The art of being Californian, it seems, is to cultivate a loose-limbed insouciance while secretly working away like a frantic ant.

--Richard Fortey The Earth: An Intimate History

Monday, June 1, 2009

sing your heart out

So, those of you who know me know that I have a tendency to spontaneously burst into song at random times. It's as if the volume of the constant music stream that plays in my head gets too loud and I have to release some of it out into the wider airstream.

Most of the time when this release occurs, I am safe within my circle of friends or the privacy of my own home. However, there are moments when I break into song in public settings like walking down the hall in my lab's building or while in line at the grocery store.

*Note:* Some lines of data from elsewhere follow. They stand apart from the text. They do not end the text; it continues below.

{"formula": "bare Cu(100)", "case": "ordered monolayer of the carboxylic acid C19H38O2 (R-COOH → RCOO* + ½ H2, R = octadecyl), 3.94 molecules per nm², 1 per cell", "xc": "r2SCAN+rVV10 on rev-vdW-DF2 geometries", "remark": "not checked against measurements", "average reaction energy per adsorbate (uncoated surface and gas as reference, negative = favourable) [eV]": -2.73, "bare-substrate work function [eV]": 4.66}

Simulation summary

When VAs [P63/mmc] is calculated with PET-OMat-S (machine-learned potential), the mean atomic volume is 15.3 A^3/atom.

We ran PBE+D3(BJ) on orthorhombic Al3InSb2Bi2 [#42] and found that its mean atomic volume is 26.8 A^3/atom.

We ran MACE-MPA-0 (machine-learned potential) on rhombohedral InScO3 [#161] and found that its mean atomic volume is 12.6 A^3/atom.

When orthorhombic Ga2AlSb3 [#44] is calculated with PET-OMAD-S (machine-learned potential), the mean atomic volume is 28.7 A^3/atom.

| compound | method | remark | distance to the closest W atom at the transition state for the easiest surface hop [Å] | h_TS of the easiest hop (zero at the clean surface's outermost atom) [Å] | Bader partial charge at the lowest-barrier hop's transition state [e] | absolute Hirshfeld spin moment of the adatom at the saddle point of the easiest hop [μ_B] |
|---|---|---|---|---|---|---|
| single adsorbed W atom on W(110) surface-alloyed with Sn to 25% of the top layer | r2SCAN+rVV10 | the added element's arrangement is assumed | 2.27 | 1.35 | -0.02 | 0.89 |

Computed values

crystal	space group	functional	remark	bulk modulus divided by modulus of rigidity	longitudinal speed of sound [km s⁻¹]	shear sound velocity [km s⁻¹]	average speed of sound [km s⁻¹]	Debye temperature [K]	minimum lattice contribution to the thermal conductivity [W/(m·K)]
Sr2ZrIr4Ge3	P-4m2	DFT-r2SCAN	metallic, and in good metals electrons carry most of the heat	2.29	4.38	2.30	2.57	284	0.69
La3PtGa3	C2/m	DFT-r2SCAN	metallic, and in good metals electrons carry most of the heat	3.98	3.25	1.41	1.59	161	0.39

Simulation summary

r²SCAN gives Mg3MoPt12 (space group P4/mmm) a net magnetic moment μ of 0.0 Bohr magnetons per atom.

rock-salt CaO (space group Fm-3m), +5.4% shear strain between [110] and [001]
functional: r2SCAN
lowest optical phonon at the zone centre (negative if imaginary): 278.9 cm⁻¹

Today, it happened not once but two times.

1. While running, I hit a particularly inspirational moment in Regina Spektor's "On the Radio" and just had to belt the line out. Much to the surprise and amusment of the woman getting in her car not more than two feet on my right.

I didn't need to wonder what it would be like to slip into her skin. Her laughter followed me down the block.

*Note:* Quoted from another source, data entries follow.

DFT results

Compound & Space group & System & Functional & Remark & Result & lab value \\
\hline
GaAlNAs (11$\bar{2}$0) surface & No. 156 & thickness t = 7.1 Å & SevenNet-l3i5 (machine-learned potential) & - & surface energy 0.14 J/m^2 & - \\
TaCrMoC$_{3}$ & No. 156 & tantalum-site vanadium, doped with 11.1% vanadium and biaxially strained by +1% in the (0001) plane & DFT-PBE & - & lattice parameter a 3.124 Å; lattice constant c 7.259 Å; average bond length at the dopant site (6 nearest neighbors) 2.163 Å; ΔV/V (per-atom volumes) -0.315 % & - \\
TaWN$_{2}$ (100) surface & No. 31 & thickness t = 6.1 Å & WC & - & electronic density of states near the Fermi level (within about 0.2 eV) 0.335 states/eV per atom & - \\
K$_{2}$PdC$_{2}$ (11$\bar{2}$0) surface & No. 164 & thickness t = 10.4 Å & HSE06@PBE & - & theoretical E$_{g}$ 2.14 eV & K2PdC2 (P-3m1): optical gap 2.55 eV (at the absorption edge's inflection point, at an unstated temperature, by diffuse reflectance, on a powder) \\
MgSnGeO$_{5}$ & No. 38 & - & SevenNet-0 (machine-learned potential) & - & arithmetic mean of the Voigt and Reuss shear moduli 60.65 GPa; Young's modulus (Voigt–Reuss–Hill average) 159.5 GPa; Poisson's ratio from the Hill-averaged bulk and shear moduli 0.315; polycrystalline P-wave velocity 6.713 km/s; transverse elastic wave velocity in the polycrystal 3.490 km/s; Debye temperature from elastic wave velocities 503.4 K & - \\
Si$_{4}$C$_{3}$Ge & No. 38 & neutral carbon self-interstitial, calculated in a cell of 48 atoms & r2SCAN+rVV10 & - & electronic density of states near the Fermi level (within about 0.4 eV) 0.037 states/eV per atom & - \\
KTiPBr$_{2}$ & No. 187 & - & DFT-PBEsol & - & electronic density of states near the Fermi level (within about 0.4 eV) 0.295 states/eV per atom & - \\
SnS2 & - & sheet & DFT-HSE06 & - & E$_{vac}$ − E$_{VBM}$ 7.35 eV & - \\
Cd$_{2}$MgSeTe$_{2}$ (11$\bar{2}$0) surface & No. 156 & thickness t = 4.5 Å & HSE06@PBE & - & theoretical smallest valence-to-conduction band gap at the same k-point 2.893 eV & - \\
ordered Sn$_{0.5}$Ge$_{0.5}$O$_{2}$ (001) surface & No. 14 & thickness t = 7.5 Å & DFT-PBE & - & E$_{vac}$ − E$_{VBM}$ 7.43 eV & - \\
zirconium chloronitride & No. 166 & - & DFT (LDA) & - & theoretical smallest valence-to-conduction band gap at the same k-point 2.068 eV & smallest direct gap 3.4 eV (at an unstated temperature, by optical absorption) \\
Pb$_{2}$CdS$_{2}$Se & No. 164 & neutral selenium monovacancy, calculated in a cell of 24 atoms & HSE06@PBE & - & theoretical largest gap near E$_{F}$ 0.644 eV; theoretical HOMO-LUMO energy gap ΔE$_{HL}$ 0.644 eV & - \\
CsGaS2-mC16 & C2/c & (100) surface, 10.7 Å film & DFT-PBE & - & nearest-neighbor distance averaged over all atoms 2.597 Å; z$_{max}$ − z$_{min}$ of the slab's atomic positions 9.283 Å; separation of the closest pair of atoms 2.300 Å & - \\
BiSeCl & Pnma & (001) surface, 15.0 Å film & HSE06@PBE & - & theoretical smallest valence-to-conduction band gap at the same k-point 2.442 eV & - \\
C54 TiSi2 & Fddd & (010) surface, 10.3 Å film & DFT-PBEsol & doubtful: it includes the strain energy of another functional's geometry & surface energy 2.15 J/m^2 & - \\
ScHfCu2 & P4/mmm & (110) surface, 6.8 Å film & DFT-PBE & doubtful: it includes the strain energy of another functional's geometry & surface energy 1.49 J/m^2 & - \\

Task: estimate the r2SCAN+rVV10 result for the reaction La-O + H2O → La-OH + H-O of one molecule with one La-O bond in amorphous La2Si2O7 (mean over 3 typical bonds) (remark: barely checked against measurements; a learned potential made the glass; probably about 0.2 eV too low, to judge by coupled cluster on molecules; the search is unsure in glasses with a metal; many such bonds gave no path; at some sites the attacked bond doesn't fully break; at some sites a higher saddle may lie on the way).
Answer: E(TS) − E(free molecule) − E(empty glass) 0.22 eV

Q: What does r2SCAN+rVV10//rev-vdW-DF2 give for CHCHCHCHC adsorbed on Si-terminated C54-TiSi2(111) (remark: the same calculation in rev-vdW-DF2 missed its lab check; the surface itself rearranges)?
A: The E_form using CH4 gas and H2 gas as references is 6.40 eV.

2. I called my friend to discuss a mutual attendance of an upcoming music venue. I got her voicemail. Somehow between her recorded message and the tone that signals my cue to record my message, I forgot that I was on the phone.

I know. I know. How does that happen? Do I just forget that the small black thing I'm holding to my ear is an actual working phone? Is my arm so used to being in that 90 degree bend that holding it like that just feels natural? Is my attention span really that short?

Possibly. Possibly. Definitely yes.

Anyway, at some point shortly after the tone, I started to sing, unaware that my friend's voicemail was recording my dulcet tones for posterity. After a few bars, I suddenly realized that I was leaving a musical message and transitioned to a flustered spoken statement. I didn't know what else to do. She would know it was me who had called and sung to her. I figured that acknowledging the act and leaving my initial intentions on her voicemail was as better than hanging up.

Later, my roommate informed me that all I had to do was push the pound key, and I could have erased my tune.

But did I really want to do that?

1 comment:

  1. ha! That is just perfect! I love that about you. I love that you always have a (Song) in your heart. You can sing to me anytime. Oh crum! Are you even talking about me? Anyway, love you...your friend on the other line who likes folk music.